Search code examples
pythonlistdictionarypysparkrdd

Pyspark: can slice list, but can't index


This in pyspark where r_parsed is an RDD,

 r_parsed = r_parsed.map(lambda x: ([k for k in x.keys()][:3]))
 x = r_parsed.collect()[666]
 print(x)

 ['is_quote_status', 'place', 'in_reply_to_user_id']

But then..

r_parsed = r_parsed.map(lambda x: ([k for k in x.keys()][1]))
x = r_parsed.collect()[666]

Py4JJavaError: An error occurred while calling z:org.apache.spark.api.python.PythonRDD.collectAndServe. : org.apache.spark.SparkException: Job aborted due to stage failure: Task 1 in stage 120.0 failed 1 times, most recent failure: Lost task 1.0 in stage 120.0 (TID 241, localhost, executor driver): org.apache.spark.api.python.PythonException: Traceback (most recent call last): File "/home/filipe/anaconda3/lib/python3.5/site-packages/pyspark/python/lib/pyspark.zip/pyspark/worker.py", line 229, in main process() File "/home/filipe/anaconda3/lib/python3.5/site-packages/pyspark/python/lib/pyspark.zip/pyspark/worker.py", line 224, in process serializer.dump_stream(func(split_index, iterator), outfile) File "/home/filipe/anaconda3/lib/python3.5/site-packages/pyspark/python/lib/pyspark.zip/pyspark/serializers.py", line 372, in dump_stream vs = list(itertools.islice(iterator, batch)) File "", line 5, in IndexError: list index out of range

What sorcery is this?
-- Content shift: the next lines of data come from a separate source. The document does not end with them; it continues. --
Values estimated by a neural network for real and hypothetical materials

crystal & symmetry & case & theory & remark & result \\
\hline
tin in tantalum at 850 K & - & - & ML-DFT (r2SCAN) & - & intergranular segregation free energy -0.43 eV \\
Mo(110) on Pb-ended PbTiO3(100) (tetragonal perovskite structure) & - & - & ML-r²SCAN+rVV10 with HSE06 band edges & - & Schottky barrier height for electrons 0.69 eV \\
LiCaAsO$_4$ & Cmcm & interstitial As & ML-r²SCAN with HSE06 band edges & further charges may be stable & donor level (0/+1) above E$_v$ 4.25 eV \\
InMnCuAu & F-43m & - & ML-DFT (r2SCAN) & - & formation energy -0.13 eV per atom \\
InP & F-43m & Sn on In's site & ML-r²SCAN+rVV10 with HSE06 band edges & further charges may be stable & donor level (0/+1) above E$_v$ 1.39 eV \\
K (110)–Al-ended Nb$_2$AlC (0001) interface & - & - & ML-r²SCAN+rVV10 & this method failed a lab check & work of interfacial separation per unit area 0.91 J/m² \\
monolayer phosphorene on Bi(0001) & - & - & ML-r²SCAN+rVV10 with HSE06 band edges & this method failed a lab check & Schottky barrier height for electrons 0.48 eV \\
Ca4AlSbO8 & R-3 & - & ML-DFT (r2SCAN) & - & optical permittivity ε$_{opt}$ 3.41 \\
(001) SnTeS$_4$ surface & C2/m & - & ML-r²SCAN+rVV10 & - & surface energy σ 0.16 J/m² \\
Sr$_2$Ca$_7$Co$_9$Ag$_3$Sb$_{12}$ & P4/mmm & - & ML-DFT (r2SCAN) & - & predicted E$_{gap}$ 0.00 eV \\
calcium metavanadate (CaV$_2$O$_6$) & C2/c & - & ML-DFT (r2SCAN) & - & static dielectric constant ε$_0$ 7.0 \\
AlAs$_{0.1875}$P$_{0.8125}$–Ge heterointerface, coherently strained to (110)-oriented GaAs & - & - & ML-HSE06 + spin-orbit coupling & this method failed a lab check & valence band lineup (first layer measured from the second layer) -1.52 eV \\
GdSn$_2$V$_8$SbO$_{28}$ & P-1 & - & ML-DFT (r2SCAN) & - & hole eff. mass 12.1 m_e \\
SrCo$_2$Cu$_4$SCl$_9$ & Pc & at a temperature of 300 K & ML-r²SCAN+U+rVV10 & - & lattice thermal conductivity κ$_{pure}$ of isotopically pure material 0.52 W m⁻¹ K⁻¹ \\
RbNaTeO$_4$ & P2$_1$/c & - & ML-DFT (r2SCAN) & without LO-TO splitting & top zone-centre optical mode 802 cm^-1 \\
titanium niobium oxide TiNbO$_4$ & Cmmm & - & ML-DFT-PBEsol & - & bulk modulus K 234 GPa \\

Why can I map a list slice, but not a list index?


Solution

  • This is because the slicing syntax can handle the case where the length of the list is less than the slice length.

    For example:

    my_list = [1]
    print(my_list[:3])
    #[1]
    

    However, indexing is not as forgiving:

    print(my_list[1])
    IndexErrorTraceback (most recent call last)
    <ipython-input-2-f6bea31a1a9e> in <module>()
    ----> 1 print(my_list[1])
    
    IndexError: list index out of range
    

    Somewhere in your rdd, you have a row where the length of the keys is less than 2.

    You may want to first filter:

    r_parsed = r_parsed.filter(lambda x: len(x.keys()) > 1).map(lambda x: x.keys()[1])
    

    Or build the logic into your map function:

    r_parsed = r_parsed.map(lambda x: x.keys()[1] if len(x.keys()) > 1 else None)